Index: The Case for Learned Indexes
The idea of replacing core components of a data management system through learned models has far-reaching implications for future systems designs.
Index structures are already models, because they "predict'' the location of a value given a key.
To see this, consider a B-Tree index in an in-memory database over the sorted primary key column (as shown at left). In this case, the B-Tree provides a mapping from a lookup key into a position inside the sorted array of records, with the guarantee that the key of the record at the position is equal or higher than the lookup key. For efficiency reasons, it is common not to index every single key, rather only the key of every nth record, i.e., the first key of a page. This helps to significantly reduce the number of keys the index has to store, without any significant performance penalty.
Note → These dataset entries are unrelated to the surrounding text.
First-principles data

* O₅SrV₂ [Pmmn]: r2SCAN+U crystal density 4.19 g/cm³, formation energy with respect to competing phases -1 meV atom⁻¹
* tetragonal scheelite BiO₄V(112) slab: r2SCAN+rVV10 surface energy 0.71 J/m^2
* Ba₂GeSe [Cmcm]: r²SCAN (remark: without scattering by electrons; metallic, and in good metals electrons carry most of the heat; the lattice part leaves out scattering by electrons, so may be too high) κ_lat along the a axis at room temperature from the phonon Boltzmann equation in r2SCAN 3.88 W/(m·K), r2SCAN lattice thermal conductivity κ_L in the b direction at room temperature from the phonon Boltzmann equation 1.29 W/(m·K), c-axis phonon thermal conductivity κ_ph at room temperature (Boltzmann transport equation, r²SCAN meta-GGA) 3.95 W/(m·K), Tr(κ_L)/3 of the isotopically pure material at room temperature (BTE, r2SCAN functional) 3.08 W/(m·K), highest principal lattice thermal conductivity (LTC) at room temperature from an r2SCAN phonon BTE calculation 3.95 W/(m·K)
* orthorhombic perovskite CaO₃Ti: r2SCANh magnetic moment per atom 0.00 μB/atom
* rock-salt MgS [Fm-3m]: GW (G0W0 from r2SCAN) calculated electronic band gap 4.79 eV
* I₅In₃Sn [P2₁2₁2₁]: r2SCAN+rVV10 atomic volume 37.3 Å^3/atom
* beta-Li₃O₄V: an optimally tuned hybrid (PBE-based) calculated difference between the minimum direct gap and the fundamental gap with the optimally tuned hybrid functional 0.07 eV, optimally tuned α_SR 25.9 %, Wannier function spread (tuning orbital) 1.00 Å²
* CuGe₃Sc₃ [C2/m]: linear response in r2SCAN EPC constant λ 0.26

Calculated properties

CoPdSi₂ (space group P2₁) was studied in PBE, where its shortest interatomic distance equals 2.364 Å. Within r2SCAN, monoclinic ZrO2 (space group P21/c) is found to have a shortest interatomic distance of 2.058 Å.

DFT results

1. Li2CdSnTe2Se2 (No. 42): AM05 (remark: doubtful: it includes the strain energy of another functional's geometry) Li2CdSnTe4–Li2CdSnSe4 mixing energy (I-42m endmembers as reference) 10.74 meV/atom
DFT results

At the r²SCAN level, the (110) face of orthorhombic Rb2TeSe2 in Cmc21 (12.7 Å thick layer) shows an electron affinity (EA) of 2.7 eV. According to HSE, the (100) face of orthorhombic HfSi2C3 in Imm2 (6.4 Å thick layer) has an electron affinity (EA) of 3.1 eV.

We ran rev-vdW-DF2 on cyclo[CH(SiH2)CHCHCHCH] adsorbed on Si/Ti-terminated C54-TiSi2(131) (axes a < b < c) (remark: an adsorbate has partly split; some starts fell apart, so it may be short-lived) and found that its shortest bond from adsorbate Si to surface Si is 2.49 Å, its shortest bond from adsorbate Si to surface Ti is 2.70 Å, its shortest bond from adsorbate H to surface Ti is 1.90 Å, its shortest bond from adsorbate C to surface Ti is 2.31 Å, its shortest bond from adsorbate C to surface Si is 1.94 Å and its longest Si-H bond length within the adsorbate is 1.69 Å.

Thus, the B-Tree is a model, in ML terminology a regression tree: it maps a key to a position with a min- and max-error (a min-error of 0 and a max-error of the page-size) and the guarantee that the key can be found in that region if it exists. Consequently, we can replace the index with any other type of model, including deep learning models, as long as they are also able to provide similar strong guarantees about the min- and max-error.
In a recent paper, ``"The Case for Learned Index Structures,'' we took a first step in exploring this idea for various index structures ranging from B-Trees to Bloom filters, with very promising results. For example, our learned B-Trees achieved faster look-up times than highly read-optimized B-Trees, such as FAST, while being significantly smaller in size. Similarly, our learned Bloom filters were 30% smaller on real-world data sets than traditional Bloom filters with the same false-positive rate.
In the future, we plan to significantly expand this idea. We will (1) explore other types of index structures (e.g., range filters, tries), (2) expand the work to multi-dimensional indexing structures, and (3) explore how index/storage co-optimization can help overall read and update performance.
Tim Kraska, Alex Beutel, Ed H. Chi, Jeffrey Dean and Neoklis Polyzotis. 2018. The Case for Learned Index Structures. In Proceedings of the 2018 International Conference on Management of Data (SIGMOD '18).